There’s a curious paradox in how companies evaluate the work you do — and it’s one of the main reasons our workplaces are drowning in unnecessary complexity.

In theory, everyone wants simplicity: clear processes, easy to scale, flexible enough to handle edge cases, understandable years down the line. Everyone knows that complexity, left unchecked, becomes a cost. Everyone says they want to avoid it.

In practice, simplicity is rarely rewarded.

A well-designed system tends to disappear. Because it works, it makes no noise and requires no constant explanation — which is exactly why it looks trivial, and why the person who built it stays invisible.

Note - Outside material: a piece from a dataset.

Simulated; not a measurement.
{"formula": "Ti2N", "space_group": "P4_2/mnm", "property": "dilute substitutional solute", "of": {"solute": "Cu"}, "method": {"name": "r²SCAN supercell, relaxed in a fixed cell and corrected for its strain", "program": "dft", "known_error": "In pure non-magnetic metals, plain r²SCAN missed 22 measured heats of solution by 0.13 eV on average and up to 0.5, 32 changes of volume by 0.6 Å³ and up to 3.8, with transition metals' the worst, and 18 bindings with a vacancy by 0.07 eV and up to 0.2, and all three heats at saturation were 0.3 to 0.7 eV too high; no compound was checked."}, "notes": ["One atom of Cu took the place of one of N or Ti in a supercell of 72 atoms that repeats every 9.9 Å, and the atoms were relaxed in the fixed cell. Each of two unlike sites was calculated.", "No site between the atoms was calculated. Each relaxation kept its starting symmetry, so a lower form with less would have been missed. Zero-point motion and the entropy of vibrations are left out."], "caution": "Some of these results are doubtful; see the notes after them.", "structure": {"cell": {"a": 4.935, "c": 3.022}, "sites": [["Ti", "4f", 0.2968, 0.2968, 0], ["N", "2a", 0, 0, 0]], "relaxed_in": "r²SCAN", "starting_structure": "a measured one from the Crystallography Open Database"}, "values": {"replaces": "N", "heat_of_solution_from_its_element_eV": 2.76, "chemical_potential_of_the_replaced_atom_for_that_heat_from_its_element_eV": -4.37, "replaces_at_saturation": "Ti", "heat_of_solution_at_saturation_eV": 2.93, "change_of_volume_Å3_per_solute_atom": 16.2}, "ground_state": {"method": "r²SCAN", "program": "dft", "energy_above_hull_meV_per_atom": 0, "magnetic_order": "none"}, "notes_on_the_results": {"notes": ["Its heat of solution on N is 2.76 eV, counted from fcc Cu (space group Fm-3m). That is for the growth of the host that favours the solute most, with a chemical potential, counted from the element at 0 K, of −4.37 eV for N, in equilibrium with elemental Ti. It would be 2.91 eV on Ti, in the growth that favours each. So those differences aren't site preferences. In a growth in which the host is poorest in N, the Cu prefers the site of N to that of Ti by 0.51 eV. In a growth in which the host is poorest in Ti, the Cu prefers the site of Ti to that of N by 0.59 eV. At saturation the heat on Ti is 2.93 eV, with chemical potentials, counted from the elements at 0 K, of −0.02 eV for Cu and −0.37 eV for Ti, in equilibrium with solid Ti₆N₅ from Alexandria and solid Ti₄CuN₂ from Alexandria. That heat depends on how stable solid Ti₆N₅ and solid Ti₄CuN₂ really are, for which only a predicted structure was used. The higher that is, the less dissolves.", "Relaxing moves the nearest atoms: 6 Ti by 0.22 Å outwards on average. By the cell's stress and the host's bulk modulus, each atom of Cu would swell the crystal by 16.2 Å³, or 132% of a mean atom's volume. For the fixed cell's strain, 0.13 eV has been taken off its energy there. For so large a misfit, larger cells changed the heats by up to 0.2 eV in our tests. The Cu has next to no moment."]}, "run_times": {"this_property": ["Choice of a supercell: 2 s on 16 vCPUs (AMD EPYC).", "r²SCAN single point, 3 runs (6 atoms, 2,400 k-points): 6 to 20 s each on 4 vCPUs (AMD EPYC), summing to 46 s.", "r²SCAN single point, 4 runs (72 atoms): from 51 s (16 k-points, spin-polarised) to 4.0 min (200 k-points) on 16 vCPUs (AMD EPYC), summing to 8.0 min.", "r²SCAN relaxation in a fixed cell, 4 runs (72 atoms, 16 k-points): from 33 s (4 steps) to 52 s (5 steps) on 16 vCPUs (AMD EPYC), summing to 2.9 min.", "Together these used 2.9 vCPU-hours.", "Its runs, timed or not, include those on the perfect crystal, but not any shared ones behind its elements' energies and its competing phases."]}}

Complexity, on the other hand, is impossible to miss. You’ve seen it too: some catatonic emergency triggered by a process dating back to the Pleistocene that should require a straightforward fix — but in walks the consultant of the moment, and suddenly you’ve got diagrams, layers, components, dependencies. Architectures that look impressive in presentations, project an air of great sophistication, and either solve absolutely nothing or actively make things worse.

The point is this: removing complexity usually requires more skill than adding it, and it takes even more skill to recognise that. It’s less spectacular work. It’s also the work that determines whether a system will still be sustainable in five years.

And since — per the Peter Principle — whoever is evaluating you has a solid chance of being a world-class incompetent, they will understand precisely nothing. Simplicity isn’t the absence of sophistication; it’s sophistication’s highest form. But good luck explaining that to someone who can’t tell the difference between a clean solution and a lazy one. You’ll have them on your back regardless.